HACKER Q&A
📣 kirillzubovsky

Best Tools for Log Management?


What is your go to tool for viewing and understanding manually created application logs?

I know there are a few tools for high volume of automated logs (Papertrail, CloudWatch, Kinesis), but I am looking for something that can ingest small amount of debugging logs, and then make it searchable, ideally by time, or order of events.

For example, I would like to log from the server side:

1- Log("Event 1 happened") 2- Log("Event 2 happened") 3 -Log("Event 3 happened")

Then I want to get this information in a list/graph, that shows these flows in much the same way I would see user flow in modern analytics tools.

I guess I could use analytics tools, like Mixpanel, but that seems an overkill.

What would you use?


  👤 backslash_16 Accepted Answer ✓
Really easy and good homegrown logging. Use a structured logging library, this is key because it lets you easily filter on the properties attached to a log event.

Then log those to a database. If you don't have a ton of volume and want to use really reliable tech and be safe(ish) send your logs to a relational DB used only for logging. I have never tried sending to just a separate table within the production database but I know that can be done too.

Create read-only users on that logging DB or table.

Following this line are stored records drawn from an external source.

Relaxed structures: Ga3AlN4

The amount of Sn in Ga3AlN4 was varied, by putting it in place of one Ga atom in cells of 32 and 16 atoms. In each cell the atoms and the lattice relaxed.

Sn substituting for Ga in Ga3AlN4 (P-43m), 8.33% Sn, spin-polarized, relaxed in PBEsol (VASP):
{"group": "I-42m", "cell": {"a": 9.018, "c": 9.017}, "sites": [["Al", "8i", 0.2468, 0.2468, 0.4993], ["Ga", "2b", 0, 0, 0.5], ["Ga", "4c", 0, 0.5, 0], ["Ga", "16j", 0.0011, 0.2532, 0.7469], ["N", "8i", 0.1264, 0.1264, 0.6225], ["N", "8i", 0.1357, 0.1357, 0.1305], ["N", "16j", 0.1266, 0.3722, 0.8787], ["Sn", "2a", 0, 0, 0]]}

Sn substituting for Ga in Ga3AlN4 (P-43m), 16.7% Sn, relaxed in PBEsol (VASP):
{"group": "I-4m2", "cell": {"a": 6.44, "c": 9.073}, "sites": [["Al", "4e", 0, 0, 0.2485], ["Ga", "2d", 0, 0.5, 0.75], ["Ga", "8g", 0.248, 0.248, 0], ["N", "8i", 0, 0.2321, 0.3787], ["N", "8i", 0, 0.245, 0.872], ["Sn", "2c", 0, 0.5, 0.25]]}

Download a GUI client for that DB and you're up and running. You can use SQL to filter, order by timestamp, and create views.

If you still want to stay homegrown it's straightforward to put an API in front of it that powers some dashboards or easy investigation tools. For example, submit correlation/request ID and get back every log event in-order for that, color error logs red and boom - 1st level data visualization for investigations done too.


👤 aleixventa
If you plan to send logs from a mobile app or a javascript frontend app, we created a tool called Bugfender (https://bugfender.com) that will help you. You can use it for free up to 100K logs and then we have paid plans to fit almost any budget. For server logs, there are a lot of tools that will help you. I wouldn't recommend you to create your own service, might look easy at the beginning but it ends up being very complex (this is how we started Bugfender, creating a tool for ourselves but it get more and more complex).

👤 02020202
tech is irrelevant. all you need is to keep the correlation id, and possibly causation id, in the events and you generate the entire graph of user's movement(or whatever is the subject of the event stream).

👤 tstack
Try the Log File Navigator (http://lnav.org). It works directly with log files. Can understand many log formats by default and be customized. The log messages from separate files are collated into a single view where highlighting is also applied. You can even do analyses on the messages by executing SQLite queries (without having to insert the messages into a database).